Sadly, Steyn's pretty much on the Mark (as usual) with this current analysis of the Conservatives... Slightly EFL
According to The Sunday Telegraph, "Howard Tells Bush: I Don't Care If You Won't See Me". Presumably he didn't actually "tell" Bush, since his lack of access to the guy is what this thing's all about. "Face time" they used to call it in Bill Clinton's day. So Bush is probably unaware that Howard doesn't care if he won't see him. By next Sunday we might be seeing headlines such as: "Furious Howard Slams Reeling Bush: I Don't Care If You Don't Know That I Don't Care If You Won't See Me".
We are, as has been noted, two nations separated by a common language. Take - to pluck at random - the word "conservative". In America, "conservative" has certain common meanings: devotees of small government, gun nuts, fiscal hawks, anti-abortion groups, the religious Right. Bush is a problematic figure for several of these constituencies, but all of them are numerous and indispensable to the election prospects of the President, senators, governors, congressmen and state legislators. Now turn to Britain. What does "conservative" mean? There's no religious Right or pro-life groups, not much social conservatism at all, and, if there was, the Tory leadership would recoil from it lest they offend shortlisted gay candidates with safe seats. There are no gun nuts, because the party has a rather unpleasant authoritarian bent and has traditionally eschewed the Englishman's-home-is-his-castle stuff in favour of a knee-jerk deference to the monumentally useless British constabulary. (Howard's time as Home Secretary makes an instructive study in this regard.) As for fiscal conservatism and small government, the Tories are against "waste" and in favour of "choice", but so's everybody else, at least rhetorically.
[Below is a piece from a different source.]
[HSE06 on r2SCAN geometries] a-InGaZnO4 (cooling rate 270 K/ps), O atom (bonded to 1 In and 2 Ga; 3.83 Å from the defect) at an O vacancy holding one H (charge -1; as H on metal; the missing O was bonded to 2 In and 1 Ga; nearest metals In at 1.8 Å, Ga at 2.1 Å, In at 2.4 Å, In at 3.5 Å and Ga at 3.5 Å) (remark: such values missed their lab check; a learned potential made the glass; it may ionize in a larger cell; metals trap two of the electrons, and in HSE06 such forms are almost never as stable as charge +1): ¹⁷O quadrupole coupling C_Q (eQV_zz/h) = 4.54 MHz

So what does "conservative" mean in British English? If you look it up in the OED, does it say "obs."? Last-known citation, by Toby Helm in The Daily Telegraph, August 7, 2004: "Senior members of Michael Howard's frontbench team believe the Conservative Party will have to consider changing its name as part of a fundamental `rebranding'." Whoa, not so fast. Despite the great gaping nullity of the party this past decade, there was still one thing it stood for: like the Republicans, the Tories were the party that took foreign policy and national security seriously. That's what Howard threw away when he chose to repudiate his own Iraq-war vote, accuse Blair of "dereliction of duty" and demand his resignation.